- PROBLEM TO SOLVE
All lines from the one containing "formula & space" through the end of the entries below should appear in the answer exactly, with no others.

- AVAILABLE RECORDS
______________________________

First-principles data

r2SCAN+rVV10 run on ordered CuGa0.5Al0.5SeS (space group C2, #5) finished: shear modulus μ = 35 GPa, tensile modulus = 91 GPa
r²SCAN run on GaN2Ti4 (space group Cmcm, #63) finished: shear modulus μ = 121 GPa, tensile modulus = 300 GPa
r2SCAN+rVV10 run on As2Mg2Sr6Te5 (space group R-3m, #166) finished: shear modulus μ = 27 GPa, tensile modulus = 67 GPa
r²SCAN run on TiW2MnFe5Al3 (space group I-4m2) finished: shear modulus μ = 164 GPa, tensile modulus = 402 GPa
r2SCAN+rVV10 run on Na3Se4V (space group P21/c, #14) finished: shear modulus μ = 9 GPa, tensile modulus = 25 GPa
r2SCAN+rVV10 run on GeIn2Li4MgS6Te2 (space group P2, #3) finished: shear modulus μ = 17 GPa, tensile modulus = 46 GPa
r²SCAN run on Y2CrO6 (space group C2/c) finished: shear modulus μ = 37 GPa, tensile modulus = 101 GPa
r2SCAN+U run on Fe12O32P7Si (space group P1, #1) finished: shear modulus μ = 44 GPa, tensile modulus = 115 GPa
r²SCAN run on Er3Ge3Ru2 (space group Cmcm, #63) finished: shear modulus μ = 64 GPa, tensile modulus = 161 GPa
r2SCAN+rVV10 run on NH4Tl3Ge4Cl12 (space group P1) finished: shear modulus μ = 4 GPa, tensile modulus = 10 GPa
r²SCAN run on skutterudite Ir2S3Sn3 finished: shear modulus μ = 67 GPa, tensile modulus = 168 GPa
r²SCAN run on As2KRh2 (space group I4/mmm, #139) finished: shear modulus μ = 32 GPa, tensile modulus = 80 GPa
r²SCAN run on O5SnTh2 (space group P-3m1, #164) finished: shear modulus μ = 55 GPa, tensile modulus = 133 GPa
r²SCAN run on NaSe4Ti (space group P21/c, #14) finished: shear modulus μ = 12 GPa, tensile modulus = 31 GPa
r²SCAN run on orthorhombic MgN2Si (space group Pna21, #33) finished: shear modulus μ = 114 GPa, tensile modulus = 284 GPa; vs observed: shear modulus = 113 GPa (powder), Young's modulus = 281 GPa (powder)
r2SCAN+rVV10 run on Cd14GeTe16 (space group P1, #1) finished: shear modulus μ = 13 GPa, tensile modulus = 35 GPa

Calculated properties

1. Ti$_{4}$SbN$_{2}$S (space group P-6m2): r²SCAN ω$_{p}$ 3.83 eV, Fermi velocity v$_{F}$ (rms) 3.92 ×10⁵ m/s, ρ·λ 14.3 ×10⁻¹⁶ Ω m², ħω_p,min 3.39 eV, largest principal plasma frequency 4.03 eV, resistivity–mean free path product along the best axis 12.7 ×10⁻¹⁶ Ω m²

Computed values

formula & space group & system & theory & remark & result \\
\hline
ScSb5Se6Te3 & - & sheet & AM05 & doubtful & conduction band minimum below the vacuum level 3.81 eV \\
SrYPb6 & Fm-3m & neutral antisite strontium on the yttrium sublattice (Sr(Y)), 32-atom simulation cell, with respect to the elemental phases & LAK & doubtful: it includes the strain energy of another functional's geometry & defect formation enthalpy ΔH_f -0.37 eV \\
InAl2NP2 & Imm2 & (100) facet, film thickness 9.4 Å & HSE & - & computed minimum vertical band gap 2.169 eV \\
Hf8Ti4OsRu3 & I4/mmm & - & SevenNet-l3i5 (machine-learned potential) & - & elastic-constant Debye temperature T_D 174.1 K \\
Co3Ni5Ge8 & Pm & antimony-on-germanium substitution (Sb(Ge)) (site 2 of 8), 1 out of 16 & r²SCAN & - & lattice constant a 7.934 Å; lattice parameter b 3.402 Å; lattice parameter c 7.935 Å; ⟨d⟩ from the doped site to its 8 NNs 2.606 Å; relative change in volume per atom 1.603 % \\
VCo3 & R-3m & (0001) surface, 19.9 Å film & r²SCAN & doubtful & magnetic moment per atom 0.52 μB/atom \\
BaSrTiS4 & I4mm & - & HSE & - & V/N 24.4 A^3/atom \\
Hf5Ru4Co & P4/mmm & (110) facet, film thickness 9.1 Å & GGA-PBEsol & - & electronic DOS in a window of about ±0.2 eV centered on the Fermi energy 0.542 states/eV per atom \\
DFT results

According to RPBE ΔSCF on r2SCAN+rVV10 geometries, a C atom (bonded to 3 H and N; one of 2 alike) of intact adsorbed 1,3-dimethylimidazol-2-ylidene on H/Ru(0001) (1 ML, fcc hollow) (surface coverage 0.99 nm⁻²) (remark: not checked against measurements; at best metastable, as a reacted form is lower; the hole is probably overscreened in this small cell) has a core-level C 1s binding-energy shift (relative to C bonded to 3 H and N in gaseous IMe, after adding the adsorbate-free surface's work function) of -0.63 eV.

______________________________

- TASK RESPONSE
formula & space group & system & theory & remark & result \\
\hline
ScSb5Se6Te3 & - & sheet & AM05 & doubtful & conduction band minimum below the vacuum level 3.81 eV \\
SrYPb6 & Fm-3m & neutral antisite strontium on the yttrium sublattice (Sr(Y)), 32-atom simulation cell, with respect to the elemental phases & LAK & doubtful: it includes the strain energy of another functional's geometry & defect formation enthalpy ΔH_f -0.37 eV \\
InAl2NP2 & Imm2 & (100) facet, film thickness 9.4 Å & HSE & - & computed minimum vertical band gap 2.169 eV \\
Hf8Ti4OsRu3 & I4/mmm & - & SevenNet-l3i5 (machine-learned potential) & - & elastic-constant Debye temperature T_D 174.1 K \\
Co3Ni5Ge8 & Pm & antimony-on-germanium substitution (Sb(Ge)) (site 2 of 8), 1 out of 16 & r²SCAN & - & lattice constant a 7.934 Å; lattice parameter b 3.402 Å; lattice parameter c 7.935 Å; ⟨d⟩ from the doped site to its 8 NNs 2.606 Å; relative change in volume per atom 1.603 % \\
VCo3 & R-3m & (0001) surface, 19.9 Å film & r²SCAN & doubtful & magnetic moment per atom 0.52 μB/atom \\
BaSrTiS4 & I4mm & - & HSE & - & V/N 24.4 A^3/atom \\
Hf5Ru4Co & P4/mmm & (110) facet, film thickness 9.1 Å & GGA-PBEsol & - & electronic DOS in a window of about ±0.2 eV centered on the Fermi energy 0.542 states/eV per atom \\
DFT results

According to RPBE ΔSCF on r2SCAN+rVV10 geometries, a C atom (bonded to 3 H and N; one of 2 alike) of intact adsorbed 1,3-dimethylimidazol-2-ylidene on H/Ru(0001) (1 ML, fcc hollow) (surface coverage 0.99 nm⁻²) (remark: not checked against measurements; at best metastable, as a reacted form is lower; the hole is probably overscreened in this small cell) has a core-level C 1s binding-energy shift (relative to C bonded to 3 H and N in gaseous IMe, after adding the adsorbate-free surface's work function) of -0.63 eV.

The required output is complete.